Population and sample are terms that you probably have heard but here we want to make sure they are used in a precise way.
Population
A population is any precisely defined collection of people or things we want to study.
The population is what you want to know about. Its the entire group that is the focus of your interest.
Usually it is a big group, like all voters, or all customers, or all department stores.
And its the entire group you are trying to study. Its not just part of the group you want to study. Its the whole group you want understand!
Here are some examples
Example 4.1 (Populations)
- All customers for an online ecommerce site
- All Nordstrom stores in the United States
- All twitter posts that mention "Macy's"
- All college students that own iphones
These are all entire groups you might want to study. In each case this is the ideal group you want to completely understand.
These are populations.
\[ \tag*{$\blacksquare$} \]
Sample
A sample is part of a population you collect data from.
The sample is smaller than the whole population.

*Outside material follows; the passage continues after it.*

First-principles data

Formula, Symmetry, System, Theory, Remark, Result
amorphous InGaZnO4 of low density (4.75 g/cm³), -, "Zn atom (bonded to 4 O; 2.57 Å from the defect) at interstitial H (charge +1; as a hydroxyl; nearest metals Zn at 2.5 Å, In at 2.6 Å, Zn at 2.6 Å, In at 2.8 Å and In at 3.0 Å)", DFT (r2SCAN), such values missed their lab check; a learned potential made the glass, nuclear quadrupole coupling constant C_Q of ⁶⁷Zn -23.2 MHz; ηQ 0.71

But it is taken from the population and corresponds to data that we do collect.
Some simple examples:
- population: all voters, sample: data from 100 voters
- population: all customers, sample: data from 1000 customers
- population: all department stores, sample: data from 50 stores
In each case a sample corresponds to the actual data you do collect. It usually is not possible to collect data from everyone in your population. Of course you would like to do that. But most of the time we do not have the resources to gather information about every single member of a population.
So we study a sample in order to understand the population
This is the key idea in inferential statistics, which we will talk about soon.
Here are some examples of samples using the populations from the last example.
Example 4.2 (Samples)
All customers for an online ecommerce site |
50 customers from that ecommerce site |
All Nordstrom stores in US |
All Nordstrom stores in tri-state area |
All twitter posts mentioning "Macy's" |
100 twitter posts mentioning "Macy's" |
All college students that own iphones |
All students in one FIT class that own iphones |
The right column above are all samples.
They correspond to data you did collect from the populations in the left column.
\[ \tag*{$\blacksquare$} \]
Note that any part of the population you do not collect data from is not in your sample. So anyone you try to collect data from but don't is not part of your sample.
For example if you send out 1000 emails to customers of the online ecommerce site, but you only get 50 customers that respond, then the 950 customers that you did not collect data from are not part of your sample.
A sample corresponds only to data you do collect, not any data you try to collect but are unable to
That means non-responses are not part of the sample. Only data you collect.
Many of you have heard about a census. A census is a study that attempts to collect data on the entire population. Conducting a census is rarely feasible. The 2020 census was recently due so hopefully you all have experience with a census and every, single household filled it out. Can you say with certainty that every household filled out the census? I don’t think we can. That’s why we usually take samples. (Did you watch the series, “Who Do You Think You Are?” They tend to look at a census to find relatives.)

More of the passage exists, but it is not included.